One way to view this is, sure, your arrays should have bounds checking.
And so should every other level of every other part of your program.
You should everywhere find words running paranoid checks on values
right before those values are fed into other words that run the same
paranoid checks against them. Nowhere in your program may you say "I
trust what has gotten this far, because it's surely been checked by
now." You may, at best, have transition points where the tests kill
your program with "the impossible happened--bailing out!" rather than
gracefully handle an error condition. The only escape from this
drudgery? A really smart compiler, that can know when the checks
aren't unnecessary, and which can even come up with checks by itself.
The advantage of this view, if you stick with it in Forth, is that you
can, with some effort, achieve something like the absolutely miserable
results that people manage with other languages that offer more
advanced support for it.
Another way to view this is... huh? What do *internet devices* have to
do with *arrays*?! Let's say you're writing an IRC server. One thing
IRC servers do is allow, into a room, a number of users. Faced with
the famous "zero, one, or many" question of what limits to have, you of
course pick an arbitrary configurable number, and then document the
limits and resource implications of that number. Software, you see,
does not in fact run on hardware possessed of infinite resources, and
network services lack magic hardware even more severely than most
software. So your configurable number makes its way to two separate
places in your code: the size of an array of users in a room, where
there is no bounds checking whatsoever, and also to the 'join a user to
a room' function of the server, which refuses to join users to a room
that, by that number, is full. The cost of the bounds checking is
directly tied to a user's attempt to enter a room, which helps you
consider the costs of a user's total actions, which helps you kick
users who are abusing your server. The error condition of a user
trying to join a full room is obvious: "Sorry, the room is full." You
don't need to throw an exception from deep within your code--you're
already where you want to be, processing a user request and prepared to
reply to it.

What to do:
According to the passage on bounds checking, what message does a user get when trying to join a full room?

Given entries:

Relaxed crystal structures

VAs (Pnma), relaxed in PBEsol:
{"group": "Pnma", "cell": {"a": 5.782, "b": 3.274, "c": 6.213}, "sites": [["V", "4c", 0.0052, 0.25, 0.1824], ["As", "4c", 0.1909, 0.25, 0.5717]]}

RuSi3As3 (Cm), relaxed in r2SCAN:
{"group": "Cm", "cell": {"a": 6.783, "b": 7.504, "c": 5.714, "beta": 117.03}, "sites": [["Ru", "2a", 0, 0, 0], ["Si", "4b", 0.0623, 0.2117, 0.3257], ["Si", "2a", 0.614, 0, 0.8681], ["As", "4b", 0.9307, 0.23, 0.6506], ["As", "2a", 0.4176, 0, 0.1363]]}

LiCoAs (P-62m), relaxed in r2SCAN:
{"group": "P-62m", "cell": {"a": 6.051, "c": 3.755}, "sites": [["Li", "3g", 0.5767, 0, 0.5], ["Co", "3f", 0.2449, 0, 0], ["As", "2c", "1/3", "2/3", 0], ["As", "1b", 0, 0, 0.5]]}

CrSiAs (C2/m), relaxed in r2SCAN:
{"group": "C2/m", "cell": {"a": 8.611, "b": 3.09, "c": 7.237, "beta": 117.85}, "sites": [["Cr", "4i", 0.1526, 0, 0.1893], ["Si", "4i", 0.1549, 0, 0.5388], ["As", "4i", 0.4073, 0, 0.1175]]}

LiRhAs (Pnma), relaxed in r2SCAN:
{"group": "Pnma", "cell": {"a": 6.667, "b": 3.989, "c": 6.959}, "sites": [["Li", "4c", 0.0171, 0.25, 0.6691], ["Rh", "4c", 0.1408, 0.25, 0.0532], ["As", "4c", 0.7805, 0.25, 0.1261]]}

Li2NiRuAs2 (Pmc21), relaxed in r2SCAN:
{"group": "Pmc2_1", "cell": {"a": 3.874, "b": 6.842, "c": 6.61}, "sites": [["Li", "2a", 0, 0.4175, 0.013], ["Li", "2b", 0.5, 0.0827, 0.978], ["Ni", "2a", 0, 0.8059, 0.1258], ["Ru", "2b", 0.5, 0.6977, 0.8554], ["As", "2a", 0, 0.8826, 0.7728], ["As", "2b", 0.5, 0.6269, 0.2112]]}

LiCoAs (F-43m), relaxed in r2SCAN:
{"group": "F-43m", "cell": {"a": 5.723}, "sites": [["Co", "4a", 0, 0, 0], ["Li", "4b", 0.5, 0.5, 0.5], ["As", "4c", 0.25, 0.25, 0.25]]}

Result for this task:
"Sorry, the room is full."